If you have the caps facing the right way, but in the wrong position, say #2 and #3 swapped around, it stands a good chance on making the engine stiff to turn.

On the con rods, make sure the locking tab, in the cap is on the same side as the locking tab on the rod. I hope the rods have some sort of side mark to help ID what cap to what rod.
 
Ok just maybe i messed up the caps. I dont think i did but who knows. I used the other engine to put in the thrust bearing and so forth in the correct spots. I did the arrows facing the way they were when they were on the engine.

You guys think i can remove maybe the rod caps and see if they were wrong and go from there. And yea im talking the driver mount its not hard to remove but i have needed a cherry picker everytime to get it back on the correct way.

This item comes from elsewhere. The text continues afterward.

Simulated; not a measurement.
{"formula": "Mg3AgGa12", "space_group": "P4/mmm", "property": "electric field gradients and quadrupole couplings", "method": {"name": "r²SCAN", "program": "dft", "known_error": "In our tests on 74 crystals, 83 quadrupole couplings of various elements lay typically 10% from the measured ones, and within 25% four times in five, though small ones can be far off."}, "caution": "Some of these results are doubtful; see the notes after them.", "structure": {"cell": {"a": 4.138, "c": 16.617}, "sites": [["Mg", "1a", 0, 0, 0], ["Mg", "2g", 0, 0, 0.2512], ["Ag", "1b", 0, 0, 0.5], ["Ga", "1c", 0.5, 0.5, 0], ["Ga", "1d", 0.5, 0.5, 0.5], ["Ga", "2h", 0.5, 0.5, 0.2506], ["Ga", "4i", 0, 0.5, 0.1256], ["Ga", "4i", 0, 0.5, 0.3778]], "relaxed_in": "r²SCAN", "starting_structure": "a calculated one from the Alexandria database"}, "values": {"sites": null}, "ground_state": {"method": "r²SCAN", "program": "dft", "energy_above_hull_meV_per_atom": 93, "magnetic_order": "none"}, "notes_on_the_results": {"notes": ["The gradients are for atoms at rest. Vzz is the tensor's principal value of largest size, in 10²¹ V/m², and η its asymmetry. C_Q is the size of eQVzz/h, for ⁶⁹Ga, which has spin 3/2 and Q = +171 mb (Stone, IAEA, INDC(NDS)-0833, 2021). A site's number counts its element's sites in the structure's order. None is given as a value, since a gradient at Ga didn't settle.", "At Ga1, Vzz = +3.03 along c and η = 0, so ⁶⁹Ga has C_Q = 12.5 MHz and its NQR line at 6.26 MHz.", "At Ga2, Vzz = −0.90 along c and η = 0, so ⁶⁹Ga has C_Q = 3.72 MHz and its NQR line at 1.86 MHz. A coarser mesh of k-points changes it by 9%.", "At Ga3, Vzz = +2.94 along c and η = 0, so ⁶⁹Ga has C_Q = 12.1 MHz and its NQR line at 6.07 MHz.", "At Ga4, Vzz = +2.46 at right angles to c and η = 0.12, so ⁶⁹Ga has C_Q = 10.2 MHz and its NQR line at 5.10 MHz. A coarser mesh of k-points changes it by 16%.", "The gradient at Ga5 didn't settle, since its Vzz of about +1.20 changes by 0.31 on a coarser mesh of k-points.", "By Löwdin's projections, Ga1's p orbital along the axis of Vzz holds 0.61 electrons, and the two across it 0.79 each on average; Ga3's p orbital along the axis of Vzz holds 0.60 electrons, and the two across it 0.79 each on average; Ga4's p orbital along the axis of Vzz holds 0.62 electrons, and the two across it 0.79 each on average. These counts move charge from anions to cations, so they compare only between sites with like neighbours, and to about 0.03 electron. In our tests an imbalance of under 0.2 electron followed the gradient poorly.", "Vzz at other sites: Mg1 −0.01, Mg2 +0.03, Ag +0.19. Vzz at Ag is unsure, since it changes much with the k-points.", "At another element's site that isn't called unsure, a coarser mesh of k-points may change the gradient by up to a quarter, or by 0.04 × 10²¹ V/m² where it is small."]}, "run_times": {"this_property": ["r²SCAN single point with electric field gradients (16 atoms, 676 k-points): 18 s on 16 vCPUs (AMD EPYC).", "r²SCAN single point with electric field gradients (16 atoms, 288 k-points): 27 s on 4 vCPUs (AMD EPYC).", "r²SCAN single point (16 atoms, 768 k-points): 24 s on 16 vCPUs (AMD EPYC).", "Together these used 13 vCPU-minutes."]}}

When you took the pistons and rods out did you just take the cap off and sit it somewhere or did you do them one by one and reinstall the cap on the rod that you just took out.
 
I messed up with the rod caps im sure. I did remove all them at once and installed in some random order. Looks like i may have found out what i did wrong. Ill look to see if there is any indication showing me the correct order on the rod caps.

Thanks for helping me figure out my damn mistake, now to go feel like a damn idiot LOL.

Yea i just loosened the rods caps and now it spins free as a bird. I have decided to tighten each one till i find which ones are locking it up. I feel so relieved i wont have to pull my engine again.

Thanks for every ones help!!

I also found a spun bearing down there. I have it all figured out just need to replace one of the bearings. I found that 2 caps were in the wrong place so now all is good. Ill let everyone know if it starts after i fix it.
 
Last edited:
You need to pull the bearings out of the rod and cap, install the cap and measure them to be sure that they are right. You could have 2 that are close, and have one with too much clearance and one with not enough. Just because the motor turns over doesn't mean that the cap is the right one. This motor isn't going to last long i hope you know. You have to have the correct clearances, and the journals have to be perfectly round.
 
As long as it lasts at least till next summer and i can rebuild it with New knife edge busher crank. New wiesco pistons and eagle rods. I more or less learned a lesson here. Next thing i get will be a micrometer. All i can say is that i am happy i might even get to drive this car. I mean the first 48 miles was like sticking your shit half way in but overthinking it. I just want to at least get some break in on the clutch and pp.
 
I guess we will see. Its not like im a moron but yea i mixed them up since they didn't have indicators on them. Im guaranteed 2 were right off the bat and the other were just switched. The bearings take 3-5 days to get here. Ill install the day i get them and be boosting in no time.
 
I guess we will see. Its not like im a moron but yea i mixed them up since they didn't have indicators on them. Im guaranteed 2 were right off the bat and the other were just switched. The bearings take 3-5 days to get here. Ill install the day i get them and be boosting in no time.

Just because it turns over doesn't mean that they are right on the other rods. Seriously, if you don't measure the inner bore of the rod with the caps on than it isn't going to last long at all.
 
Lifters. Check those on the exhaust side. Need to use a paperclip or something small enough to compress the lifters & push out all the oil. Then prime them.

This will hinder the cam turning off.
 
Lifters. Check those on the exhaust side. Need to use a paperclip or something small enough to compress the lifters & push out all the oil. Then prime them.

This will hinder the cam turning off.

Did you even read the thread, or did you just look at the title and make an assumption?
 
I will have to save the measurements for later. I cannot afford a micrometer atm. I just want to drive it a bit. I have total respect in what you say and yea i will probably never skip measuring again. There is always another build.
 
Swapped the bearing and did some more cap swapping and they seem to be in the correct order now. It starts up good and runs now.

I got it to warm up and i called it a day.